» **Required action**
What is needed is an exact transcription of every entry below.

**** Records for this task ****

Computed values

| crystal | space group | method | remark | result | experimental value |
|---|---|---|---|---|---|
| Pb2TeO5 | C2/c | r²SCAN | - | lattice thermal conductivity along a at 300 K by the Boltzmann equation in r2SCAN 1.25 W/(m K); lattice thermal conductivity along b at 300 K by the Boltzmann equation in r2SCAN 1.24 W/(m K); lattice thermal conductivity along c at 300 K by the Boltzmann equation in r2SCAN 1.89 W/(m K); free path beyond which half of the heat is carried at 300 K by the Boltzmann equation in r2SCAN 2.9 nm; mean lattice thermal conductivity with one isotope of each element at 300 K by the Boltzmann equation in r2SCAN 1.39 W/(m K); share of the heat-carrying phonons' scattering that is by four-phonon collisions at 300 K by the Boltzmann equation in r2SCAN 17.4 % | - |
| trimanganese tellurate (Mn3TeO6) | R-3, no. 148 | r²SCAN | without scattering by spins | lattice thermal conductivity along a at 300 K by the Boltzmann equation in r2SCAN 3.57 W/(m K); lattice thermal conductivity along b at 300 K by the Boltzmann equation in r2SCAN 3.57 W/(m K); lattice thermal conductivity along c at 300 K by the Boltzmann equation in r2SCAN 2.99 W/(m K); mean lattice thermal conductivity with one isotope of each element at 300 K by the Boltzmann equation in r2SCAN 3.38 W/(m K); lattice thermal conductivity in its best direction at 300 K by the Boltzmann equation in r2SCAN 3.57 W/(m K) | - |
| Mg2HgZnS4 | I-42m, no. 121 | r²SCAN+rVV10 | - | lattice thermal conductivity along a at 300 K by the Boltzmann equation in r2SCAN 4.03 W/(m K); lattice thermal conductivity along b at 300 K by the Boltzmann equation in r2SCAN 4.03 W/(m K); lattice thermal conductivity along c at 300 K by the Boltzmann equation in r2SCAN 2.80 W/(m K); free path beyond which half of the heat is carried at 300 K by the Boltzmann equation in r2SCAN 18.6 nm; mean lattice thermal conductivity with one isotope of each element at 300 K by the Boltzmann equation in r2SCAN 3.69 W/(m K); share of the heat-carrying phonons' scattering that is by four-phonon collisions at 300 K by the Boltzmann equation in r2SCAN 26.6 % | - |
| Li2BeSiO4 | C2221 | r²SCAN | - | lattice thermal conductivity along a at 300 K by the Boltzmann equation in r2SCAN 13.12 W/(m K); lattice thermal conductivity along b at 300 K by the Boltzmann equation in r2SCAN 14.14 W/(m K); lattice thermal conductivity along c at 300 K by the Boltzmann equation in r2SCAN 19.15 W/(m K); free path beyond which half of the heat is carried at 300 K by the Boltzmann equation in r2SCAN 79.0 nm; mean lattice thermal conductivity with one isotope of each element at 300 K by the Boltzmann equation in r2SCAN 15.60 W/(m K); share of the heat-carrying phonons' scattering that is by four-phonon collisions at 300 K by the Boltzmann equation in r2SCAN 5.0 % | - |
| pyrite-type SnO2 | Pa-3 | r²SCAN | - | lattice thermal conductivity along a at 300 K by the Boltzmann equation in r2SCAN 19.98 W/(m K); lattice thermal conductivity along b at 300 K by the Boltzmann equation in r2SCAN 19.98 W/(m K); lattice thermal conductivity along c at 300 K by the Boltzmann equation in r2SCAN 19.98 W/(m K); free path beyond which half of the heat is carried at 300 K by the Boltzmann equation in r2SCAN 47.4 nm; mean lattice thermal conductivity with one isotope of each element at 300 K by the Boltzmann equation in r2SCAN 20.66 W/(m K); share of the heat-carrying phonons' scattering that is by four-phonon collisions at 300 K by the Boltzmann equation in r2SCAN 2.0 % | SnO2 (rutile, P42/mnm): thermal conductivity 55 W/(m K) (in the basal plane); SnO2 (tetragonal, P42/mnm): thermal conductivity 51.4 W/(m K) (single crystal, along c, 298 K, laser flash) |
| Sc3AlN2 | P6_3/mmc, no. 194 | r²SCAN | without scattering by electrons; metallic, and in good metals electrons carry most of the heat; the lattice part leaves out scattering by electrons, so may be too high | lattice thermal conductivity along a at 300 K by the Boltzmann equation in r2SCAN 11.76 W/(m K); lattice thermal conductivity along b at 300 K by the Boltzmann equation in r2SCAN 11.76 W/(m K); lattice thermal conductivity along c at 300 K by the Boltzmann equation in r2SCAN 7.03 W/(m K); mean lattice thermal conductivity with one isotope of each element at 300 K by the Boltzmann equation in r2SCAN 10.18 W/(m K); lattice thermal conductivity in its best direction at 300 K by the Boltzmann equation in r2SCAN 11.76 W/(m K) | - |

****

» **Response to the exercise**
Computed values

| crystal | space group | method | remark | result | experimental value |
|---|---|---|---|---|---|
| Pb2TeO5 | C2/c | r²SCAN | - | lattice thermal conductivity along a at 300 K by the Boltzmann equation in r2SCAN 1.25 W/(m K); lattice thermal conductivity along b at 300 K by the Boltzmann equation in r2SCAN 1.24 W/(m K); lattice thermal conductivity along c at 300 K by the Boltzmann equation in r2SCAN 1.89 W/(m K); free path beyond which half of the heat is carried at 300 K by the Boltzmann equation in r2SCAN 2.9 nm; mean lattice thermal conductivity with one isotope of each element at 300 K by the Boltzmann equation in r2SCAN 1.39 W/(m K); share of the heat-carrying phonons' scattering that is by four-phonon collisions at 300 K by the Boltzmann equation in r2SCAN 17.4 % | - |
| trimanganese tellurate (Mn3TeO6) | R-3, no. 148 | r²SCAN | without scattering by spins | lattice thermal conductivity along a at 300 K by the Boltzmann equation in r2SCAN 3.57 W/(m K); lattice thermal conductivity along b at 300 K by the Boltzmann equation in r2SCAN 3.57 W/(m K); lattice thermal conductivity along c at 300 K by the Boltzmann equation in r2SCAN 2.99 W/(m K); mean lattice thermal conductivity with one isotope of each element at 300 K by the Boltzmann equation in r2SCAN 3.38 W/(m K); lattice thermal conductivity in its best direction at 300 K by the Boltzmann equation in r2SCAN 3.57 W/(m K) | - |
| Mg2HgZnS4 | I-42m, no. 121 | r²SCAN+rVV10 | - | lattice thermal conductivity along a at 300 K by the Boltzmann equation in r2SCAN 4.03 W/(m K); lattice thermal conductivity along b at 300 K by the Boltzmann equation in r2SCAN 4.03 W/(m K); lattice thermal conductivity along c at 300 K by the Boltzmann equation in r2SCAN 2.80 W/(m K); free path beyond which half of the heat is carried at 300 K by the Boltzmann equation in r2SCAN 18.6 nm; mean lattice thermal conductivity with one isotope of each element at 300 K by the Boltzmann equation in r2SCAN 3.69 W/(m K); share of the heat-carrying phonons' scattering that is by four-phonon collisions at 300 K by the Boltzmann equation in r2SCAN 26.6 % | - |
| Li2BeSiO4 | C2221 | r²SCAN | - | lattice thermal conductivity along a at 300 K by the Boltzmann equation in r2SCAN 13.12 W/(m K); lattice thermal conductivity along b at 300 K by the Boltzmann equation in r2SCAN 14.14 W/(m K); lattice thermal conductivity along c at 300 K by the Boltzmann equation in r2SCAN 19.15 W/(m K); free path beyond which half of the heat is carried at 300 K by the Boltzmann equation in r2SCAN 79.0 nm; mean lattice thermal conductivity with one isotope of each element at 300 K by the Boltzmann equation in r2SCAN 15.60 W/(m K); share of the heat-carrying phonons' scattering that is by four-phonon collisions at 300 K by the Boltzmann equation in r2SCAN 5.0 % | - |
| pyrite-type SnO2 | Pa-3 | r²SCAN | - | lattice thermal conductivity along a at 300 K by the Boltzmann equation in r2SCAN 19.98 W/(m K); lattice thermal conductivity along b at 300 K by the Boltzmann equation in r2SCAN 19.98 W/(m K); lattice thermal conductivity along c at 300 K by the Boltzmann equation in r2SCAN 19.98 W/(m K); free path beyond which half of the heat is carried at 300 K by the Boltzmann equation in r2SCAN 47.4 nm; mean lattice thermal conductivity with one isotope of each element at 300 K by the Boltzmann equation in r2SCAN 20.66 W/(m K); share of the heat-carrying phonons' scattering that is by four-phonon collisions at 300 K by the Boltzmann equation in r2SCAN 2.0 % | SnO2 (rutile, P42/mnm): thermal conductivity 55 W/(m K) (in the basal plane); SnO2 (tetragonal, P42/mnm): thermal conductivity 51.4 W/(m K) (single crystal, along c, 298 K, laser flash) |
| Sc3AlN2 | P6_3/mmc, no. 194 | r²SCAN | without scattering by electrons; metallic, and in good metals electrons carry most of the heat; the lattice part leaves out scattering by electrons, so may be too high | lattice thermal conductivity along a at 300 K by the Boltzmann equation in r2SCAN 11.76 W/(m K); lattice thermal conductivity along b at 300 K by the Boltzmann equation in r2SCAN 11.76 W/(m K); lattice thermal conductivity along c at 300 K by the Boltzmann equation in r2SCAN 7.03 W/(m K); mean lattice thermal conductivity with one isotope of each element at 300 K by the Boltzmann equation in r2SCAN 10.18 W/(m K); lattice thermal conductivity in its best direction at 300 K by the Boltzmann equation in r2SCAN 11.76 W/(m K) | - |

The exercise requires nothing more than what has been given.